→ **Document section**
From: Merijn de Weerd
Subject: Re: Strawmen and Urban Legends
Date: Thu, 28 Dec 2006 13:32:44 +0100
User-agent: slrn/ (FreeBSD)

On 2006-12-28, Rui Miguel Silva Seabra <> wrote:
> google were from her press releases!) -- advocate that a machine which
> contains software may be suitable for a patent if it satisfies all the
> criteria. Nevertheless, the software component can't be patented, as

I don't understand the practical difference between a patent on
a machine which contains a software component, and a patent on 
the software component of that machine. Why should you be able
to get the one but not the other?

Also doesn't this open a very big hole, in that people can now
distribute the component separately from the machine and leave it
up to the end user to assemble them? That's not legal anywhere else
in patent law (contributory/indirect infringement), why should it
be legal for software components?

> declared in most countries patent law (only a few, like the US, are in
> violation of TRIPS, at least according to my interpretation which sees
> software delegated to Berne Convention, and Berne Convention delegates
> it do Droit d'Auteur/Copyright).

TRIPS says copyright protection must be available for software
(the same kind as for literary works). But TRIPS does not say
that copyright must be the *only* protection mechanism for
software. For instance, I can claim trade secret protection
for my source code. That's covered by TRIPS article 39. If
article 10(1) were the sole means of protection, I couldn't
invoke TRIPS article 39 for software.

→ **Task goal**
According to the message on software patents above, which TRIPS article covers trade secret protection for source code?

→ **Data excerpts**
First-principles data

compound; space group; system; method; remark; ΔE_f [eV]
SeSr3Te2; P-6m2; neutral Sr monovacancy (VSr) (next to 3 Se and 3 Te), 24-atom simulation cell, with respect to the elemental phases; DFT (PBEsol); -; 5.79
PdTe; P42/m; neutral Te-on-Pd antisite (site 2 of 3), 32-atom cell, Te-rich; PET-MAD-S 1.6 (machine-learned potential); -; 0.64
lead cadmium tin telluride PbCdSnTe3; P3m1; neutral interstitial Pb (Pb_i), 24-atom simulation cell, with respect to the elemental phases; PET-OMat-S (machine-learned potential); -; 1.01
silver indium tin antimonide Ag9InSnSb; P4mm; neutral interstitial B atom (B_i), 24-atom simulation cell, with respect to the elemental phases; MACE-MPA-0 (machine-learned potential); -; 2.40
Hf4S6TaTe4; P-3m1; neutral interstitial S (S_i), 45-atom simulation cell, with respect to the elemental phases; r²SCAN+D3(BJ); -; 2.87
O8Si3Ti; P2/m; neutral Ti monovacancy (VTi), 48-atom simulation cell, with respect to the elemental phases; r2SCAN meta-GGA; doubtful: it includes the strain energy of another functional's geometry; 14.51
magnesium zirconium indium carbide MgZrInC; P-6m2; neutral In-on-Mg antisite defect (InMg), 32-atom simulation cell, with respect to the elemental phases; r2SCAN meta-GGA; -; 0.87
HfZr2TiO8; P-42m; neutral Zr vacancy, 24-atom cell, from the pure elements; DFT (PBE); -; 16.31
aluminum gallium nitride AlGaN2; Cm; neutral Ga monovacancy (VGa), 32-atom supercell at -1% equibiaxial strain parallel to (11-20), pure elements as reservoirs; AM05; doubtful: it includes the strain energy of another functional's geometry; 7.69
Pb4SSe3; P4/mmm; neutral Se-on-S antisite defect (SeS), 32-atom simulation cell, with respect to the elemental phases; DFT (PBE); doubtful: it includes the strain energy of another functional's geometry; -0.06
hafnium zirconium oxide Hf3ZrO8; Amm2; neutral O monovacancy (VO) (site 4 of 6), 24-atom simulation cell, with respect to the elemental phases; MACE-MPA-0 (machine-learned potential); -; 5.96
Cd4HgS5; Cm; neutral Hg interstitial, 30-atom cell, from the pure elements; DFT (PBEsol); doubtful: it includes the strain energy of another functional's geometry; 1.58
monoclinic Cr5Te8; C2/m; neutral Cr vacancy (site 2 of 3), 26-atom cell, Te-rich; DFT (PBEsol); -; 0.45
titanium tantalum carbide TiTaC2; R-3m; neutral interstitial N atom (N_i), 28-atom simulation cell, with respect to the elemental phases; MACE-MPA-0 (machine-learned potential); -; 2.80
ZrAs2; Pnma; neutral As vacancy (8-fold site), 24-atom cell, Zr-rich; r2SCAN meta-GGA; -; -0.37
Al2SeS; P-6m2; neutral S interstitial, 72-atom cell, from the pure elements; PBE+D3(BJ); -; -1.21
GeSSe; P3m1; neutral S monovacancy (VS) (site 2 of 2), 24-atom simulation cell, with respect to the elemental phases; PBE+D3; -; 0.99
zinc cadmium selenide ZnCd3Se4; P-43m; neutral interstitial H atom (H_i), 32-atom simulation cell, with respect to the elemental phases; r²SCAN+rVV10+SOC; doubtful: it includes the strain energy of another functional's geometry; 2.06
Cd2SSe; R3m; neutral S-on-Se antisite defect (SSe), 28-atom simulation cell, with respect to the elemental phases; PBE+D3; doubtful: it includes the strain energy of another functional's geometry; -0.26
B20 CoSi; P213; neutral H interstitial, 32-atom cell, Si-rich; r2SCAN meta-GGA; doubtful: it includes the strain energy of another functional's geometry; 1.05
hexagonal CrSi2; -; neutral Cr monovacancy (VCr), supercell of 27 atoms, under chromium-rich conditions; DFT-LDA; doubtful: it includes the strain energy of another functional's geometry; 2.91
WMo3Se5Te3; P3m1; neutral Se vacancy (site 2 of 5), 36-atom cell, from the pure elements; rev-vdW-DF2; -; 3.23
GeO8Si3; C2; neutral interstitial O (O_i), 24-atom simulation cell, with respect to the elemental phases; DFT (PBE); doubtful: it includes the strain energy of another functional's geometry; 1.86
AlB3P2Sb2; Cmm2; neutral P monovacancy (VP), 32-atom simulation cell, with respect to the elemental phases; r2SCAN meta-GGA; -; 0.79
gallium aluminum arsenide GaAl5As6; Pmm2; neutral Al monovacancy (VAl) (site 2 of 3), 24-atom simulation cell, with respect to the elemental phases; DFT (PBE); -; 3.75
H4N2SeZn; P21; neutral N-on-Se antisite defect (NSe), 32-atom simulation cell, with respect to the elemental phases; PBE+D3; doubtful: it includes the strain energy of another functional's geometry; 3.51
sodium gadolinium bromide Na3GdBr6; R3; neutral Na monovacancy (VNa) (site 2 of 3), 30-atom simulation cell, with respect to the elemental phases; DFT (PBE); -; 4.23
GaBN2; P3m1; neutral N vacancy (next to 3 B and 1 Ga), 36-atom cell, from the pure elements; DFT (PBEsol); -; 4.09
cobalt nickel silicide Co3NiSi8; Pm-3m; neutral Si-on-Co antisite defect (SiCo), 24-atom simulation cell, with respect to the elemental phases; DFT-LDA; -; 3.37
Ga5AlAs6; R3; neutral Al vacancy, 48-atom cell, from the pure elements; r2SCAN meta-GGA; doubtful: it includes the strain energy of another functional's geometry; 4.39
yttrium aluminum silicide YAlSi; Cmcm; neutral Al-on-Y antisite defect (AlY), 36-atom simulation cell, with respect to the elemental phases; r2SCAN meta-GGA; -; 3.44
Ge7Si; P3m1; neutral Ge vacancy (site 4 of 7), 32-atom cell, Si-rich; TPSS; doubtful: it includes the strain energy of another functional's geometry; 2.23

==

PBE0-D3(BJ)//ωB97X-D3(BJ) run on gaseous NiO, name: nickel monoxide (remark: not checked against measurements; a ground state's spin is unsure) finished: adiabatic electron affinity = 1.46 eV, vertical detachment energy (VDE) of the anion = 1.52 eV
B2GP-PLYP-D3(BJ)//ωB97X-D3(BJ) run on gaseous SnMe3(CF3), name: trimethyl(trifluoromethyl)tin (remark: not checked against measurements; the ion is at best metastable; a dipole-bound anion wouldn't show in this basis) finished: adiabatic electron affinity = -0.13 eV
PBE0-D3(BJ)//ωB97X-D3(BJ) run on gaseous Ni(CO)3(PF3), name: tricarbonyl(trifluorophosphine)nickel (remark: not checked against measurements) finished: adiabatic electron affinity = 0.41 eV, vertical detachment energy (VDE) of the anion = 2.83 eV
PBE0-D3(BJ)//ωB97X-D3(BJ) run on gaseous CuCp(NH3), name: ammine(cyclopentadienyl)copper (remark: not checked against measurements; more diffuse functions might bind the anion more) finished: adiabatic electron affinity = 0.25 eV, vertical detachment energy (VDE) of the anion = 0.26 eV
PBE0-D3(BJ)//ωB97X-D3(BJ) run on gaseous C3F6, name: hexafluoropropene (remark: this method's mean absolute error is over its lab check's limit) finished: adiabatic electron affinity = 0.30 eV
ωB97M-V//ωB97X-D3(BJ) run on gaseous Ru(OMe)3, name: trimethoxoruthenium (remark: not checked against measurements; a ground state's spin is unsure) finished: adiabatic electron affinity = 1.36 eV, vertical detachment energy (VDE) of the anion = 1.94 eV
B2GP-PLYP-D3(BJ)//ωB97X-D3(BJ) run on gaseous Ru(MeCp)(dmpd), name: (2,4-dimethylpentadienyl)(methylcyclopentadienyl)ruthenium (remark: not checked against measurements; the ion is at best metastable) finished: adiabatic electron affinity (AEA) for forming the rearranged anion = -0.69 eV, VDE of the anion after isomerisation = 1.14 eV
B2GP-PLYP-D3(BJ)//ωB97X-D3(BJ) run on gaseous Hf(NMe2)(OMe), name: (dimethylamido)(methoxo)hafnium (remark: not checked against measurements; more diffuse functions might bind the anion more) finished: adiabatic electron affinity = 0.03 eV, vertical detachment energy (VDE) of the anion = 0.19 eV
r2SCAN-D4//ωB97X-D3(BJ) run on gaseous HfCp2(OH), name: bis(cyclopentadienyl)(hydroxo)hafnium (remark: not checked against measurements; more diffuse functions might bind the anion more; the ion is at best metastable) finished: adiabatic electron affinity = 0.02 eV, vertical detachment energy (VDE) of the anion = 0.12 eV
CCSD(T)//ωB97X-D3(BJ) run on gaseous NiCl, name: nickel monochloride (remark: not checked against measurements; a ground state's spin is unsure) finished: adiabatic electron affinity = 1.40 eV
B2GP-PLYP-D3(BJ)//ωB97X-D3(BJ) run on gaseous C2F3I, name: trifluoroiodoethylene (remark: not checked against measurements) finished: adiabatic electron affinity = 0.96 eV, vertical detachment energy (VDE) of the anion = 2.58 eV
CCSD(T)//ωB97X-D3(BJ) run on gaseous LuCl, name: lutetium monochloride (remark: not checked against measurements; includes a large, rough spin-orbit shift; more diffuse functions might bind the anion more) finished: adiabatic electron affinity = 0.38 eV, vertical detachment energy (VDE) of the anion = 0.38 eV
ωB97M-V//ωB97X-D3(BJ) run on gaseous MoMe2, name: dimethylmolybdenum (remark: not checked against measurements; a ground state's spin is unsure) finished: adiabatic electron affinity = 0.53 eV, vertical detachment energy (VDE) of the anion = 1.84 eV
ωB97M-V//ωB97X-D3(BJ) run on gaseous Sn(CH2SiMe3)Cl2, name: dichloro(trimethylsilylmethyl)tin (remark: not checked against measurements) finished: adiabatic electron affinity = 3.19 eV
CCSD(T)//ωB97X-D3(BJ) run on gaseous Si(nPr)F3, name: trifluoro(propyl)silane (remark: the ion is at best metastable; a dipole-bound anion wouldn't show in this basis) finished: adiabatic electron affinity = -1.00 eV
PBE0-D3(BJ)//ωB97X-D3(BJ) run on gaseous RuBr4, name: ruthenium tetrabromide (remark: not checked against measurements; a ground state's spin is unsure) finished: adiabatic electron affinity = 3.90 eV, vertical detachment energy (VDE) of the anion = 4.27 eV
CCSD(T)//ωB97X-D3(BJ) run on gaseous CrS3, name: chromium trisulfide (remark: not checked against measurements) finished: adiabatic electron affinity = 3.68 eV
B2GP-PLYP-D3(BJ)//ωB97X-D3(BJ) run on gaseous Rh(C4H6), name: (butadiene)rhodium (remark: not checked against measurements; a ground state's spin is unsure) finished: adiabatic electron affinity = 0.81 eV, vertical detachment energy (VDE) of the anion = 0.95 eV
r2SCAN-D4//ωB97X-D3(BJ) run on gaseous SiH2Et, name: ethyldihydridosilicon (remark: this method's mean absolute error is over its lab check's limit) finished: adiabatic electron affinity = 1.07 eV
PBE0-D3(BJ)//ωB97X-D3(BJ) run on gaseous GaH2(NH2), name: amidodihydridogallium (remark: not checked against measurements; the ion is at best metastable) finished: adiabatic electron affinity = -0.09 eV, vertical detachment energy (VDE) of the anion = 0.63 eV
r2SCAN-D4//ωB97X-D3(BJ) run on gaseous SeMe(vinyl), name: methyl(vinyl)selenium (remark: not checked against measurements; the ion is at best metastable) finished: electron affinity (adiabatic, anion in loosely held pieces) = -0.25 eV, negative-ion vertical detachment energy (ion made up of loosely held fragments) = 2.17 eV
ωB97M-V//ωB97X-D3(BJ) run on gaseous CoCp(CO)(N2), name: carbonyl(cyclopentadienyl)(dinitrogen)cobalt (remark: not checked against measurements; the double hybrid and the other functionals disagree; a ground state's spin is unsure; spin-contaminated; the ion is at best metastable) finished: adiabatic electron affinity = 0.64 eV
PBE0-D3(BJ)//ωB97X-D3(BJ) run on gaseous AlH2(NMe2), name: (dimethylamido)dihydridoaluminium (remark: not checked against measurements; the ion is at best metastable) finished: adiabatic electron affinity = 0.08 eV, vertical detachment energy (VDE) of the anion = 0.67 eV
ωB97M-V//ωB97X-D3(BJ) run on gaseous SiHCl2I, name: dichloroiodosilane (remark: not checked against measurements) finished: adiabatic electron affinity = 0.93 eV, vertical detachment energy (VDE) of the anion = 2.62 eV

→ **Response area**
Article 39.